Jefferson County District Attorney Danny Carr, who is Black, was originally on the case, but he was removed due to a photo posted on Facebook with Carlos Chaverst Jr. on Nov. 7. Chaverst Jr. has been protesting the Bradford shooting. See the photo below:
Attorney General Steve Marshal, who is white, is taking over the case — even though Lynneice Washington, another Black district attorney who handles cases in the area, could have also been assigned to the Bradford case. April Pipkins said at a press conference, “All the family wants is for justice to be served for my son. By taking the case from Mr. Carr, we feel they are trying to protect this officer who killed by son.”
Carr’s did not directly comment on being removed, but his office released a statement last week saying they were capable of staying on the case.

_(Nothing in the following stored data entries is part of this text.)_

Surrogate-model predictions

We ran surrogate r2SCAN+rVV10 on Cmcm ScSi(010) on F-43m CuBr(110) (remark: this method failed a lab check: work of separation) and found that its work per unit area to separate the interface into two free surfaces is 1.4 J/m².
When Im-3m Nb(110) on Pmn21 Ag3PS4(100) is calculated with surrogate r2SCAN+rVV10 (remark: this method failed a lab check: work of separation), the work per unit area to separate the interface into two free surfaces is 2.8 J/m².
We ran surrogate r2SCAN+rVV10 on a SrS(100) [Fm-3m]/NiO(100) [Fm-3m] stack and found that its work per unit area to separate the interface into two free surfaces is 0.7 J/m².
When Pm-3m HoTl(110) on I-4 Ni3P(110) is calculated with surrogate r2SCAN+rVV10, the work per unit area to separate the interface into two free surfaces is 2.7 J/m².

About these data: all values are estimated by a machine-learned model of the named method and are neither calculated nor measured. Some random noise has been added.

For the pair dissociation energy (energy needed to split the neutral pair into isolated neutral defects) for the nearest-neighbour pair of a vacancy left by a missing O atom and Sc at a site normally held by Si in α-quartz SiO2, the ML-predicted HSE06 value is about 2.8 eV.
Q: What is the ML-predicted HSE06 binding energy (neutral pair relative to its separate neutral parts, positive if bound) for a complex of an extra S atom between lattice sites and P at a site normally held by As at nearest-neighbour separation in AlAs? A: 0.51 eV.
What does ML-predicted HSE06 give for the pair binding energy (neutral charge states, negative if unbound) of the Mo-on-Si substitution paired with substitutional H on the C site at nearest-neighbour distance in 3C-SiC? 1.81 eV.
System: one C atom in place of a host O atom as a nearest neighbour of interstitial S in α-quartz SiO2 (remark: all defects neutral); functional: ML-predicted HSE06; pair binding energy: 4.0 eV.
Density functional theory with ML-predicted HSE06 puts the pair stabilization energy (energy saved by combining two neutral defects into a neutral complex) for Te at a site normally held by O adjacent to the Te-on-O substitution in CeO2 (Fm-3m) at 0.8 eV.
Here the association energy (energy released on pairing, with all species neutral) for a vacant Mo site directly beside Au on the Mo sublattice in bulk 2H-MoS2 is given by ML-predicted HSE06 as 0.6 eV.
The dopant segregation energy (best interface site relative to the semiconductor interior, negative if the interface is preferred) for a single Mo interstitial at the interface between Gd3Si5 and Ge(001) (remark: an idealized interface), according to ML-predicted r2SCAN, is -3.4 eV.
In the case of Au(001) on IrO2(101) (rutile structure) with H at a coverage of 0.83 ML between them (remark: this method has passed no lab check, and failed one on pairs that react), the work of separation from ML-predicted r2SCAN+rVV10 is 0.75 J/m².
The entry for substitutional Be at the interface of Si(001) with an overlayer of Rh2Ge (Co2Si type) (remark: an idealized interface) records the ML-predicted r2SCAN minimum segregation energy (interface minus semiconductor interior, at the most favourable site) as -2.3 eV.
With ML-predicted HSE06, the total neutral-cluster binding energy for the vacancy-dopant cluster Ge3InV in silicon is 3.3 eV.
We report the ML-predicted r2SCAN segregation energy per dopant atom for a single Bi atom replacing Si at the junction of Pt2Si (ThH2 type) and Si(111) (remark: an idealized interface) as about -0.7 eV.
We consider the nearest-neighbour pair of the Au_Hf substitutional defect and the Re-on-Hf substitution in monoclinic HfO2, for which the ML-predicted HSE06 pair binding energy (neutral charge states, negative if unbound) is about 2.15 eV.
The predicted relaxed interfacial work of separation for an overlayer of Au(001) on β-YF3-type YF3(111) with 0.13 ML of Cl at the buried interface (remark: this method failed a lab check: a work of adhesion's change between two substrates), using ML-predicted r2SCAN+rVV10, is 0.6 J/m2.
Modelling a layer of Pt(111) on a substrate of Ga-ended Ti2GaC(0001) (211 MAX structure) with C at a dose of 1.4e15 cm^-2 sandwiched between them (remark: not checked against measurements) with ML-predicted r2SCAN, one finds that the work of separation (relaxed, with the impurity staying on whichever surface gives the lower energy) is 1.0 J/m².
The ML-predicted HSE06 pair binding energy (neutral charge states, negative if unbound) for a complex of C at a site normally held by Ge and Hf occupying one Ge site at nearest-neighbour separation in SiGe, ordered as zinc blende (the real alloy is random) is 0.9 eV.

Machine-learning estimates, not calculations

HfO2 [Pca21], Lu on Hf's site next to Sc on Hf's site by estimated HSE06 -> pair binding energy (Lu_Hf(-1) + Sc_Hf(-1) → Lu_Hf–Sc_Hf(-2)) -0.15 eV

Estimates for ideal, clean interfaces

{"formula": "WC-type MoP(0001) with a cubic Ba3SnO(111) overlayer", "xc": "ML-estimated r²SCAN+rVV10", "work of separation [J/m2]": 2.2}
{"formula": "Pd(001)/V-terminated cubic perovskite-type SrVO3(001) interface", "xc": "ML-estimated r²SCAN+rVV10", "remark": "this method has passed no lab check, and failed one on pairs that react", "work of separation [J/m2]": 1.7}
{"formula": "orthorhombic BaI2(100) with a cubic TiN(100) overlayer", "xc": "ML-estimated r²SCAN+rVV10", "remark": "this method failed a lab check: work of separation", "work of separation [J/m2]": 0.4}
{"formula": "cubic Rb2S(110) with an AuCu3-type TmIn3(110) overlayer", "xc": "ML-estimated r²SCAN+rVV10", "remark": "this method failed a lab check: work of separation", "work of separation [J/m2]": 0.8}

Estimated by a model fitted to DFT

ML-predicted HSE gives a defect pair of a La-for-Hf substitution and a Mo-for-Hf substitution (La_{Hf}–Mo_{Hf}) in monoclinic HfO2 (remark: shallow levels aren't counted) a transition level above valence band (-1/-2) of 4.76 eV.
Estimated by a model fitted to DFT

According to ML-predicted HSE06, C at a site normally held by Hf adjacent to the Mo_Hf substitutional defect in monoclinic HfO2 (P21/c) has a pair binding energy at total charge -4 of 0.68 eV.

At the ML-HSE06 level, the Sb_Ge-Cl_i complex in diamond-cubic Ge (Fd-3m) shows a binding energy (positive if they attract) (Sb_Ge(+1) + Cl_i(0) + e⁻ → Sb_Ge–Cl_i(0)) of 0.34 eV.

According to ML-estimated HSE06, interstitial F adjacent to one Ni atom in an interstitial position in diamond has a defect-pair binding energy for F_i(-1) + Ni_i(0) → F_i–Ni_i(-1) of 0.63 eV.

At the ML-HSE06 level, Cu on the Ga sublattice as a nearest neighbour of one Y atom in place of a host Ga atom in β-Ga2O3 shows an energy gain upon Cu_Ga(0) + Y_Ga(0) → Cu_Ga–Y_Ga(0) of 0.17 eV.

At the ML-predicted HSE06 level, Zn on Al's site next to Zn on La's site in rhombohedral LaAlO3 shows an energy gain upon Zn_Al(-1) + Zn_La(-1) → Zn_Al–Zn_La(-2) of 0.08 eV.

According to surrogate HSE06, a B_Mg substitution paired with Zr replacing a Mg atom in rock-salt MgO has a binding energy (attraction positive) for B_Mg(+1) + Zr_Mg(0) → B_Mg–Zr_Mg(+1) of 1.48 eV.

At the estimated HSE06 level, one Ta atom in place of a host In atom next to one Hf atom in place of a host In atom in bixbyite In2O3 (Ia-3) shows a binding energy of the pair in charge state +3 of -0.58 eV.

At the estimated HSE06 level, Ti on the Ge site beside Ga replacing a Ge atom in quartz-type GeO2 shows an energy gain upon Ga_Ge(-1) + Ti_Ge(0) → Ga_Ge–Ti_Ge(-1) of 0.01 eV.

At the surrogate HSE06 level, Fe on Al's site next to Y on Al's site in wurtzite AlN (P63mc) shows an energy released by the reaction Fe_Al(0) + Y_Al(0) → Fe_Al–Y_Al(0) of 0.09 eV.

According to estimated HSE06, the Ge_Zr-La_Zr complex in Hf0.5Zr0.5O2 in hafnia's polar orthorhombic form, with Hf and Zr in alternate (001) planes has a binding energy of the pair in charge state +1 of 0.55 eV.

According to estimated HSE06, Be in place of one W atom paired with Cl substituting for Se in bulk 2H-WSe2 has a binding energy (positive if they attract) (Fermi level at the valence band's top) of 1.01 eV.

At the ML-HSE06 level, a complex of Zr at a La site and an extra, interstitial Na atom in hexagonal La2O3 shows a binding energy (positive if they attract) (Fermi level at the conduction band's bottom) of 0.35 eV.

These calculated values have been blurred a little, so none is exact.

For the N–H complex (N_{O}–H_{i}) in sinoite (Si2N2O), the binding energy of the complex for N_{O}′ + H_{i}′ -> (N_{O}–H_{i})′′ (energy released on pairing) expected from approximate HSE06 hybrid DFT is about -0.76 eV.
Approximate r2SCAN meta-GGA binding energy of the complex for Ge_{Si}^× + Mg_{Si}′ -> (Ge_{Si}–Mg_{Si})′ (energy released on pairing) for the Ge–Mg complex (GeSi–MgSi) in alpha-quartz SiO2 (#154): about -0.08 eV.
The short answer is that the approximate HSE06 hybrid DFT binding energy of the complex for Mg_{Si}′′ + Na_{i}^• -> (Mg_{Si}–Na_{i})′ (energy released on pairing) for Mg on Si's site next to interstitial Na in alpha-quartz SiO2 (P3221) is 2.35 eV.
Density functional theory with approximate HSE06 hybrid DFT puts the binding energy of the complex for EF = Ev + Eg/2 (energy released on pairing) for S on P's site next to S on P's site in zinc-blende InP (F-43m) at about -0.09 eV.
For the Mg–Mg complex (MgIn–MgIn) in bixbyite In2O3 (#206) (remark: the host may rearrange around Mg_In–Mg_In(+1); the host may rearrange around Mg_In(+1)), the binding energy of the complex for Mg_{In}^× + Mg_{In}^• -> (Mg_{In}–Mg_{In})^• (energy released on pairing) at the approximate r2SCAN meta-GGA level of theory is about 0.8 eV.
The entry for the In–vacancy complex (InGa–VGa) in beta-Ga2O3 (#12) (remark: In_Ga–v_Ga can rearrange into a lower defect; the host may rearrange around v_Ga(-2); v_Ga can rearrange into a lower defect) records the approximate HSE06 hybrid DFT binding energy of the complex for In_{Ga}^× + V_{Ga}′′ -> (In_{Ga}–V_{Ga})′′ (energy released on pairing) as 0.0 eV.

The following values are all machine-learning estimates of the named functional's results, rather than calculations or measurements. Some random noise has been added.

For a system consisting of Sr at a site normally held by Si and substitutional Be on the Si site in adjacent positions in the Si (Fd-3m) lattice, the surrogate HSE06 defect-pair binding energy (all species neutral, positive for attraction) is 1.9 eV.
We consider Cr substituting for Ge paired with one B atom in an interstitial position at nearest-neighbour distance in SiGe, ordered as zinc blende (the real alloy is random) (remark: all defects neutral), for which the surrogate HSE06 defect-defect binding energy is 2.76 eV.
We consider the first-neighbour pair formed by a single Au atom replacing Si and Ag occupying one Si site in Si (Fd-3m), for which the surrogate HSE06 binding energy (separated minus paired, all defects neutral) is about 0.7 eV.
Here the association energy (energy released on pairing, with all species neutral) for the Fe_i defect paired with Y on a host lattice site at nearest-neighbour distance in Ge is given by surrogate HSE06 as 1.7 eV.
Using surrogate HSE06, we find that the total neutral-cluster binding energy for a cluster of three In and one N substituted next to a vacancy in Ge (Fd-3m) is 4.3 eV.
The surrogate HSE06 value of the total association energy (energy released when the vacancy and all dopants come together, all species neutral) for a vacant site bordered by two Mg and two N in substitutional positions in silicon is 6.7 eV.
Estimated by a model fitted to DFT

1. hexagonal La2O3 (P-3m1), C on La's site next to interstitial Li: ML-estimated HSE06 binding energy (positive if they attract) (C_La(-5) + Li_i(0) → C_La–Li_i(-5)) 1.82 eV
2. wurtzite BeO (P63mc), interstitial F next to interstitial vanadium (V, which isn't a vacancy): estimated HSE06 binding energy (positive if they attract) (F_i(-1) + vanadium_i(+3) → F_i–vanadium_i(+2)) 3.07 eV
3. hexagonal gallium nitride, Y–vacancy complex (Y(Ga)–V(Ga)): surrogate HSE06 binding energy (positive if they attract) (Y_Ga(0) + v_Ga(-2) → Y_Ga–v_Ga(-2)) 0.55 eV
4. θ-Al2O3 (C2/m), B on Al's site next to interstitial Co: ML-HSE06 binding energy (positive if they attract) (B_Al(0) + Co_i(+2) → B_Al–Co_i(+2)) 0.73 eV
5. β-silicon nitride, O–Te complex (O(N)–Te(N)): ML-HSE06 binding energy (positive if they attract) (between neutral defects) 2.64 eV
6. cubic yttria (Ia-3, no. 206), Ge–Mg complex (Ge(Y)–Mg(Y)): ML-HSE06 binding energy (positive if they attract) (Ge_Y(-3) + Mg_Y(-1) → Ge_Y–Mg_Y(-4)) -0.52 eV
7. zinc-blende gallium phosphide, La–Zn complex (La(Ga)–Zn(Ga)): estimated HSE06 binding energy (positive if they attract) (between neutral defects) 0.2 eV
8. β-gallium(III) oxide (C2/m, no. 12), vacancy–Cr complex (V(Ga)–Cr(i)): ML-HSE06 binding energy (positive if they attract) (between neutral defects) 7.54 eV
9. 4H-silicon carbide (P6_3mc, no. 186), F–Mn complex (F(C)–Mn(i)): ML-estimated HSE06 binding energy (positive if they attract) (F_C(-1) + Mn_i(0) → F_C–Mn_i(-1)) 2.6 eV
10. α-quartz germania, Sn–N complex (Sn(Ge)–N(i)): surrogate HSE06 binding energy (positive if they attract) (Sn_Ge(0) + N_i(+2) → Sn_Ge–N_i(+2)) 0.2 eV
11. zinc-blende indium phosphide (F-43m, no. 216), As–F complex (As(In)–F(P)): ML-HSE06 binding energy (positive if they attract) (As_In(0) + F_P(+2) → As_In–F_P(+2)) 1.52 eV
12. monoclinic ZrO2 (P21/c), La on Zr's site next to interstitial O: ML-estimated HSE06 binding energy (positive if they attract) (Fermi level at the host's own trapped hole's level) 0.66 eV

Estimated by a model fitted to DFT

{"compound": "Fd-3m ZrMo2(110) on Im-3m Ir3Ge7(110)", "method": "ML-estimated r2SCAN+rVV10", "work of separation per unit area [J m-2]": 4}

Estimated by a model fitted to DFT

cubic MgSe2(100) with an orthorhombic ZrPtGe(001) overlayer; ML-predicted r2SCAN+rVV10 (remark: this method failed a lab check: work of separation); work of interfacial separation: 1.51 J m-2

Benjamin Crump, who represents the family called Carr being removed “very suspicious” and also said, “They feel they’re trying to protect this officer.”
Back on Dec. 13, State Rep. John Rogers, D-Birmingham, said after it was announced that Attorney General Steve Marshall was taking over, “If there’s any hint of a cover up, there will be massive protests from Birmingham to Montgomery by national people… Al Sharpton and everybody. Jesse [Jackson], NAACP, everybody. It’ll be like in 1960.”
On Thanksgiving night, 21-year-old Bradford, who served in the Army, was killed by police when he was trying to help people during a shooting at Riverside Galleria mall in Hoover, Alabama. An autopsy showed he was shot three times from behind, including once in the head and once in the neck.
Authorities immediately said Bradford was the mall shooter, which was wrong. The Alabama Law Enforcement Agency took over the investigation from the Hoover police and arrested the actual suspect, Erron Martez Dequan Brown, 20, one week after Bradford was killed. Brown claims he is not guilty.